» Text block
((

I think Sandy makes a very important point about 'unintended 
consequences' - it can happen to anyone, but I think Governments 
and funding agencies are very prone to this with legislation and 
policy implementation, particularly if they don't understand the 
system they are dealing with, and even more so when they think 
they do understand, but don't.

Here's another example, still possibly relevant today, but from a 
few decades ago, as related to me by a very respected US 
publisher. The page charge system was relatively popular in some 
disciplines in the USA, and had some good arguments in support of 
it (and of course still exists). Now, if I remember correctly, 
the National Science Foundation (NSF) allowed their grants to 
carry an allocation for the payment by authors of page charges, 
but only if the publisher were a not-for-profit (this must have 
been one of the first occasions when an agency appeared to take 
an 'anti-commercial publisher' stance?). Clearly they felt that 
their money should not go into the coffers of a 'commercial.'

Then some of the large European publishers made a bit of a virtue 
out of a necessity, and proclaimed that no page charges were 
necessary in their journals, and it became a standard line for 
all start-up journals from almost any source.

Now the director of one of the largest American Society 
publishers told me that the effect of this was to entice good 
European and then US authors to some of those journals, so much 
so that he had to gather and present evidence to his Governing 
Board that this was happening to some of the best papers they 
would have hoped to publish, and damaging their US journals - and 
they reacted by reducing page charges to try to regain the 
ground, such that, eventually, page charge income reduced 
significantly - and library subscription prices had to rise to 
retain viability. It's pointless, but nevertheless interesting, 
to speculate what might have happened if that (the NSF policy) 
hadn't happened - would page charges have spread further, to a 
point that, in the electronic age, the 'Gold' OA route would have 
been so well primed that a transition to it would have been 
seamless and easy? Probably not. But I wouldn't mind betting that 
the consequence of the NSF policy was not one that they intended.

Alan

Alan Singleton
Editor
Learned Publishing
HORTON
BS37 6QN

-----Original Message-----
From: owner-liblicense-l@lists.yale.edu
[mailto:owner-liblicense-l@lists.yale.edu] On Behalf Of Sandy Thatcher
Sent: 18 May 2010 04:43
To: liblicense-l@lists.yale.edu
Subject: Re: Ithaka S+R Faculty Survey 2009

Just the kind of very thoughtful response I was hoping to 
provoke! I would only add that I agree the tradition-bound P&T 
process must shoulder a lot of blame for the problems we have all 
encountered, and that ultimately the various crises which each of 
our sectors is facing can only be solved by an approach that 
involves every sector working together.

))

List the four labeled header lines that follow "-----Original Message-----" in the message on page charges, giving each label with its full content.

» Data excerpts
((

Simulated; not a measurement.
{"formula": "EuRu2Ge2", "space_group": "I4/mmm", "property": "relaxed structure and formation energy", "method": {"name": "r²SCAN", "program": "dft", "known_error": "On alloys and other crystals with few anions or none in our tests, it missed measured formation enthalpies by 0.05 eV per atom and volumes by 1.5% on average. Its competing phases and elements may have used one too. Put on one zero, their energies agreed within 0.13 meV per atom in nine of ten, but about one magnetic run in fifty ended in another state."}, "notes": ["A learned potential took the relaxation's first steps, and DFT finished it. No distortion of lower symmetry was looked for, except any that an order of spins or orbitals brings, so the crystal may be unstable against one.", "The hull is built from a list of measured and predicted phases of these elements, in the same method. Most of those were relaxed by a learned potential and then loosely by DFT, which in a few left the potential's cell as it was.", "In our tests the cohesive energies of 22 transition metals missed by 0.4 eV per atom on average, and a compound carries its elements' errors in proportion.", "The states at the Fermi level are averaged over about 0.1 eV.", "r²SCAN puts Eu's filled 4f levels too high, which narrows the gap of a compound of divalent Eu or closes it, and its volume can be 5% too small.", "r²SCAN can choose the wrong magnetic order in a metal."], "values": {"formation_energy_eV_per_atom": -0.607, "energy_above_hull_meV_per_atom": 0, "cohesive_energy_eV_per_atom": 5.11, "band_gap_eV": 0.0, "states_at_fermi_level_per_eV_per_atom": 0.73, "unenhanced_sommerfeld_coefficient_mJ_per_K2_per_mol_of_atoms": 1.73, "density_g_per_cm3": 8.96, "volume_Å3_per_atom": 18.51, "magnetic_order": "ferromagnetic", "kind_of_order_is_decided_in_this_method": true, "net_moment_μB_per_formula_unit": 6.94, "dimensions_of_bonding": 3, "is_polar": false, "nearest_neighbours_Å": {"Ru–Ge": 2.43, "Eu–Ru": 3.31}, "neighbours": {"Eu": "8 Ru at 3.31 Å and 8 Ge at 3.33 Å [2 more Ge at 3.67 Å]", "Ru": "4 Ge at 2.43 Å, 4 Ru at 3.03 Å and 4 Eu at 3.31 Å", "Ge": "4 Ru at 2.43 Å, 1 Ge at 2.76 Å and 4 Eu at 3.33 Å [1 more Eu at 3.67 Å]"}, "lowest_mixture_of_other_formulas": [{"formula": "Eu2Ru3Ge5", "space_group": "Ibam", "share_of_atoms": 0.667, "formation_energy_eV_per_atom": -0.554, "structure_is_by_analogy": true}, {"formula": "EuRuGe", "space_group": "P4/nmm", "share_of_atoms": 0.2, "formation_energy_eV_per_atom": -0.617, "structure_is_by_analogy": true}, {"formula": "Ru", "share_of_atoms": 0.133}], "energy_above_that_mixture_meV_per_atom": -115}, "structure": {"cell": {"a": 4.282, "c": 10.095}, "sites": [["Eu", "2a", 0, 0, 0], ["Ru", "4d", 0, 0.5, 0.25], ["Ge", "4e", 0, 0, 0.3633]], "relaxed_in": "r²SCAN", "before_relaxation": {"source": "a calculated one from the Materials Project", "space_group": "I4/mmm", "cell": {"a": 4.289, "c": 10.115}, "sites": [["Eu", "2a", 0, 0, 0], ["Ru", "4d", 0, 0.5, 0.25], ["Ge", "4e", 0, 0, 0.3628]]}}, "notes_on_the_results": {"notes": ["The formation energy is relative to distorted bcc Eu (antiferromagnetic in r²SCAN), hcp Ru and diamond Ge.", "Learned potentials relaxed some other structures of this formula and put them higher, and DFT didn't calculate them. The nearest is in space group Fddd, and is estimated to lie about 60 meV per atom higher.", "The relaxed crystal is itself among the listed phases, one from the Materials Project, and the Materials Project or the COD lists a sample in its space group."]}, "run_times": {"relaxation_and_ground_state": ["r²SCAN single point, 7 runs (spin-polarised): from 7 s (5 atoms, 128 k-points) to 25 s (10 atoms, 256 k-points, light settings) on 4 vCPUs (AMD EPYC), summing to 1.8 min.", "r²SCAN single point, 3 runs (spin-polarised): from 9 s (10 atoms, 256 k-points, light settings) to 22 s (20 atoms, 144 k-points, light settings) on 16 vCPUs (AMD EPYC), summing to 50 s.", "r²SCAN relaxation (5 atoms, 400 k-points, spin-polarised, 4 steps): 13 s on 4 vCPUs (AMD EPYC).", "r²SCAN relaxation (10 atoms, 512 k-points, spin-polarised, 4 steps): 34 s on 16 vCPUs (AMD EPYC).", "r²SCAN single point with band energies (5 atoms, 1,024 k-points, bands at 199 k-points, spin-polarised): 11 s on 16 vCPUs (AMD EPYC).", "Together these used 33 vCPU-minutes."]}}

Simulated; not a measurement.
{"formula": "Mn6OF11", "space_group": "C2", "property": "effective masses", "method": {"name": "r²SCAN+U without spin–orbit coupling or phonons, as the bare bands' conductivity masses, averaged over each edge's carriers at 300 K", "program": "The DFT code and BoltzTraP2 26.3.1"}, "notes": ["A carrier's mass is the harmonic mean over directions.", "The distance to the next band is the least at one k-point, among the states within 0.1 eV of the edge.", "A density-of-states mass is that of one band with both spins which would hold as many carriers.", "The moments are held in their order, which a real crystal may have lost at 300 K. Another order, even of nearly the same energy, can halve or double a heavy mass.", "Values are capped at 50 mₑ. A heavier mass is only rough, and the interpolation's noise can make it far too light.", "The calculated cell is nearly 3 copies of a smaller one. That folds the bands, so the next band can be the same one, brought from another wavevector.", "These masses can depend strongly on the U, and with the same U two codes differed by a quarter in one of our tests. Real carriers in such a crystal may hop as small polarons, which are left out.", "The remaining notes are on the crystal's structure and ground state.", "In our tests on five chlorides and bromides, the gap in r²SCAN with a U was up to 1.5 eV too narrow. We have tested no fluoride, whose gap may be several eV too narrow.", "r²SCAN+U can choose the wrong magnetic order, or give one to a crystal that really has none."], "caution": "Some of these results are doubtful; see the notes after them.", "values": {"electron_mass_mₑ": 1.4, "electron_masses_by_direction_mₑ": {"along b": 0.64, "along a": 1.7, "normal to the ab plane": "over 50"}, "electron_density_of_states_mass_mₑ": 2.1, "effective_density_of_conduction_states_at_300_K_per_cm3": 7.4e+19, "distance_to_the_next_conduction_band_of_its_spin_eV": 4.02, "distance_to_the_conduction_bottom_of_the_other_spin_eV": 2.88, "hole_mass_mₑ": 5.6, "hole_masses_by_direction_mₑ": {"at 4° from [101]": 3.5, "along b": 6.6, "at 17° from [10−1]": 10}, "hole_density_of_states_mass_mₑ": 3.2, "effective_density_of_valence_states_at_300_K_per_cm3": 1.4e+20, "distance_to_the_next_valence_band_of_its_spin_eV": 0.61, "distance_to_the_valence_top_of_the_other_spin_eV": 0.7}, "structure": {"cell": {"a": 9.533, "b": 6.738, "c": 7.644, "beta": 110.8}, "sites": [["Mn", "2a", 0, 0, 0], ["Mn", "2b", 0, 0.0251, 0.5], ["Mn", "4c", 0.1572, 0.536, 0.1573], ["Mn", "4c", 0.1682, 0.5298, 0.6674], ["O", "2a", 0, 0.7265, 0], ["F", "2a", 0, 0.3025, 0], ["F", "4c", 0.064, 0.5276, 0.3694], ["F", "4c", 0.0958, 0.0207, 0.2896], ["F", "4c", 0.1675, 0.2225, 0.6632], ["F", "4c", 0.1758, 0.8369, 0.6694], ["F", "4c", 0.226, 0.0179, 0.0326]], "relaxed_in": "r²SCAN+U (U = 1.7 eV on Mn)", "starting_structure": "a calculated one from the Alexandria database"}, "ground_state": {"method": "r²SCAN+U", "program": "dft", "energy_above_hull_meV_per_atom": 27, "magnetic_order": "ferrimagnetic"}, "notes_on_the_results": {"notes": ["Electrons: 0.64 mₑ along b, 1.67 along a and 68 normal to the ab plane, with a harmonic mean of 1.38. Their density-of-states mass, that of one band with both spins which would hold as many carriers as all their valleys do, is 2.05 mₑ. At the edge's own wavevector, the next band of its spin lies 4.47 eV higher. Among the states within 0.1 eV of the edge, that vertical distance falls to about 4.02 eV. The other spin's edge lies about 2.88 eV higher.", "The gap of these bands, 0.26 eV, is well under HSE06's, 1.30, but HSE06 can overstate the gaps of such compounds, so either may be the nearer.", "The real crystal may be a metal, without these band edges.", "The remaining notes are on the crystal's structure and ground state.", "Another structure of this formula, one from the Materials Project in space group P-1, lies 16 meV per atom below the crystal."], "on_the_method": {"known_error": "We have no test on magnets or on bands as narrow as its holes', whose masses depend strongly on the functional and the U, and whose real carriers often hop as small polarons."}}, "run_times": {"this_property": ["r²SCAN+U single point with band energies, 6 runs (18 atoms, 192 k-points, spin-polarised): from 23 s (bands at 1 k-point) to 97 s (bands at 320 k-points) on 16 vCPUs (AMD EPYC), summing to 6.5 min.", "BoltzTraP2, band interpolation and Boltzmann transport (18 atoms, 2 bands, 580 irreducible k-points): 6 s on 4 vCPUs (AMD EPYC).", "Together these used 1.7 vCPU-hours."]}}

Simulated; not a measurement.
{"formula": "YbBr3", "space_group": "R-3", "property": "relaxed structure and formation energy", "method": {"name": "r²SCAN+rVV10", "program": "our DFT code", "known_error": "On layered crystals in our tests, it missed measured formation enthalpies by 0.08 eV per atom and volumes by 1.9% on average. Its competing phases and elements may have used any of our builds. Put on one zero, their energies agreed within 0.13 meV per atom in nine of ten, but about one magnetic run in fifty ended in another state."}, "notes": ["The values with spin–orbit coupling rest on a further run, with no atom moved and the spins started along c. All the others leave it out. In our tests on six compounds, our DFT code and VASP differed by 0.01 eV per atom on average in the coupling's effect on the formation energy.", "The hull is built from a list of measured and predicted phases of these elements, in the same method. Most of those were relaxed by a learned potential and then loosely by DFT, which in a few left the potential's cell as it was.", "The formation energy is relative to fcc Yb and solid Br₂.", "r²SCAN binds trivalent Yb too weakly, by about 0.6 eV for each Yb atom beyond its usual error, and divalent YbCl₂ by 0.4, in our tests against measurement. It also puts Yb's filled 4f levels too high, which narrows the gap of a compound of divalent Yb or closes it.", "Its two gaps alone don't show whether spin–orbit coupling has inverted the bands.", "Beside the open 4f shell of trivalent Ce, Eu or Yb, the gap in r²SCAN+rVV10 usually opens at the 4f levels, and was 4 to 8 times too narrow in our tests on five oxides.", "r²SCAN+rVV10 can choose the wrong magnetic order, or give one to a crystal that really has none."], "caution": "Some of these results are doubtful; see the notes after them.", "values": {"formation_energy_eV_per_atom": -1.869, "energy_above_hull_meV_per_atom": 0, "cohesive_energy_eV_per_atom": 3.54, "band_gap_eV": 0.27, "gap_is_direct": false, "least_direct_gap_eV": 0.38, "density_g_per_cm3": 5.25, "volume_Å3_per_atom": 32.62, "magnetic_order": "antiferromagnetic", "kind_of_order_is_decided_in_this_method": false, "net_moment_μB_per_formula_unit": 0.0, "formation_energy_with_spin_orbit_eV_per_atom": -1.888, "band_gap_with_spin_orbit_eV": 0.17, "dimensions_of_bonding": 2, "is_polar": false, "nearest_neighbours_Å": {"Yb–Br": 2.76}, "neighbours": {"Yb": "6 Br at 2.76 Å [YbBr₆ octahedron, angles 86 to 92°]", "Br": "2 Yb at 2.76 Å (94° apart)"}, "lowest_mixture_of_other_formulas": [{"formula": "Yb2Br5", "space_group": "P2_1/m", "share_of_atoms": 0.875, "formation_energy_eV_per_atom": -2.104, "structure_is_by_analogy": true}, {"formula": "Br2", "share_of_atoms": 0.125}], "energy_above_that_mixture_meV_per_atom": -27}, "measured": ["Measured: density 5.1 g/cm³ (FeCl3 type).", "Measured: formation enthalpy -775 kJ/mol (298 K).", "Measured: formation enthalpy -775 kJ/mol, or -2.01 eV/atom (298 K)."], "structure": {"cell": {"a": 6.995, "c": 18.48}, "sites": [["Yb", "6c", 0, 0, 0.1666], ["Br", "18f", -0.0004, 0.344, 0.583]], "relaxed_in": "r²SCAN+rVV10", "before_relaxation": {"source": "a calculated one from the Alexandria database", "space_group": "R-3", "cell": {"a": 7.18, "c": 19.375}, "sites": [["Yb", "6c", 0, 0, 0.1667], ["Br", "18f", 0.0002, 0.3508, 0.582]]}}, "notes_on_the_results": {"notes": ["DFT reaches this structure both by itself and after a learned potential has taken the relaxation's first steps. No distortion of lower symmetry was looked for, except any that an order of spins or orbitals brings, so the crystal may be unstable against one.", "Through its 6 Br, Yb shares edges with 3 Yb.", "The strongest bonds, judged by their lengths, form layers, and the shortest contact between those is Br–Br at 3.85 Å.", "Another structure of this formula, one built by analogy with a form of YBr₃, in space group C2/m, lies 2 meV per atom above the crystal, which counts as a tie, and has nearly the same volume.", "The magnetic order is undecided, since the states that were compared may fill their orbitals differently.", "The band gap is indirect, from Γ to the zone-boundary point k = (0, 0, 1.5). The least direct gap lies at a point near k = (0, 0, 0.98). Here k is in the reciprocal axes of the conventional cell."]}, "run_times": {"relaxation_and_ground_state": ["The learned potential PET-MAD, first guess at the structure, which DFT may not use (8 atoms): 14 s on 4 vCPUs (AMD EPYC).", "Our DFT code, r²SCAN+rVV10 single point, 6 runs (8 atoms): from 14 s (98 k-points, light settings) to 32 s (98 k-points, spin-polarised, light settings) on 4 vCPUs (Intel Xeon), summing to 2.1 min.", "Our DFT code, r²SCAN+rVV10 single point, 8 runs (spin-polarised): from 4 s (8 atoms, 128 k-points, light settings) to 35 s (16 atoms, 64 k-points, light settings) on 16 vCPUs, summing to 2.0 min.", "Our DFT code, r²SCAN+rVV10 relaxation, 4 runs (8 atoms, spin-polarised): from 18 s (4×4×4 k-mesh, 4 steps) to 21 s (162 k-points, 5 steps) on 16 vCPUs (Intel Xeon), summing to 81 s.", "Our DFT code, r²SCAN+rVV10 single point with band energies, 2 runs (8 atoms, 162 k-points, spin-polarised): 17 s (bands at 90 k-points) and 17 s (bands at 20 k-points) on 16 vCPUs.", "Our DFT code, r²SCAN+rVV10 single point with band energies (8 atoms, 4×4×4 k-mesh, bands at 12 k-points, spin-polarised): 39 s on 4 vCPUs (Intel Xeon).", "Our DFT code, r²SCAN+rVV10+SOC single point with band energies, 2 runs (8 atoms, 4×4×4 k-mesh): 22 s (bands at 12 k-points) and 26 s (with a search for the band edges over many further k-points) on 16 vCPUs (Intel Xeon).", "Together these used 87 vCPU-minutes."]}}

))

» Result for this exercise
- From: owner-liblicense-l@lists.yale.edu [mailto:owner-liblicense-l@lists.yale.edu] On Behalf Of Sandy Thatcher
- Sent: 18 May 2010 04:43
- To: liblicense-l@lists.yale.edu
- Subject: Re: Ithaka S+R Faculty Survey 2009